Hydraulic fracturing uses substantial amounts of proppants to keep the fracture open. The arrangement of proppants inside the fracture depends on several parameters that are included in the pad stage, slurry stage, and rock properties. Lower amounts of proppants can befitted close to the fracture tip due to the limited fracture width. Therefore only one layer of proppants might form, either as a compacted monolayer or a less compacted partial monolayer. The interaction of rock and proppant during drawdown can lead to proppant embedment in ductile formations, and proppant or rock crushing in brittle formations. Both cases cause a loss of fracture conductivity, which directly impacts well productivity.
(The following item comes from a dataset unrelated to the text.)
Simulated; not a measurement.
{"formula": "Li2CaNiH8", "space_group": "P-3m1", "property": "band gap", "method": {"name": "HSE06, without phonons or spin–orbit coupling, but for the values that name the coupling", "program": "dft", "known_error": "In our tests on eight compounds of Cr, Fe, Co or Ni without moments, HSE06's gap was always wider than the measured one, by 0.5 to 2.3 eV, about as much as it lay above plain r²SCAN's."}, "notes": ["HSE06's band edges were sought on its k-mesh, at points where the ground state's bands lie at or near their edges, and where its own levels pointed to a narrower gap. So a place that symmetry doesn't fix is usually taken from those bands, and is only rough.", "Coordinates of k are in the reciprocal axes of the conventional cell."], "values": {"band_gap_eV": 0.74, "gap_type": "indirect", "valence_top_at": "Γ", "conduction_bottom_at": "M", "least_direct_gap_eV": 2.92, "least_direct_gap_at": "near k = (0.4, 0, 0.03)", "band_gap_with_spin_orbit_eV": 0.74}, "structure": {"cell": {"a": 4.299, "c": 6.319}, "sites": [["Li", "2d", "1/3", "2/3", 0.366], ["Ca", "1a", 0, 0, 0], ["Ni", "1b", 0, 0, 0.5], ["H", "2d", "1/3", "2/3", 0.0778], ["H", "6i", 0.1605, 0.8395, 0.6379]], "relaxed_in": "r²SCAN", "starting_structure": "a calculated one from the Alexandria database"}, "ground_state": {"method": "r²SCAN", "program": "dft", "energy_above_hull_meV_per_atom": 50, "band_gap_eV": 0.13, "magnetic_order": "none"}, "notes_on_the_results": {"notes": ["Spin–orbit coupling doesn't change the gap in r²SCAN on this structure, and so is taken not to change HSE06's."]}, "run_times": {"this_property": ["HSE06 single point with band energies (12 atoms, 240 k-points, bands at 2 k-points): 29 s on 16 vCPUs (Intel Xeon).", "HSE06 single point (12 atoms, 240 k-points): 9 s on 16 vCPUs (Intel Xeon).", "r²SCAN+SOC single point with band energies (12 atoms, 240 k-points, with a search for the band edges over many further k-points): 7 s on 16 vCPUs (Intel Xeon).", "Together these used 12 vCPU-minutes.", "Of these, the runs added for a study of the band edges with spin–orbit coupling (methods run: r²SCAN+SOC) used 1.9 vCPU-minutes.", "A calculation may also rest on runs that weren't added for it."]}}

A better understanding of the relationship that exists between proppants and rocks can allow better treatment designs. This interaction is investigated in this study through the development of a semianalytical model. This model uses the basis of contact mechanics for sphere-plane interactions to find the deformation profile of the fracture. Different parameters were considered in this study, including proppant size and arrangement. The results were compared with an existing analytical model and a numerical model. The simulation results suggest that using nonuniform proppant sizes in a fractured rock can have a significant impact on the crushing and embedment of proppants. Furthermore, a mixture of proppant sizes can provide a better fracture conductivity for the cases considered in this study. The ultimate compressive strength of the larger-sized proppants is a critical parameter in the success of this design.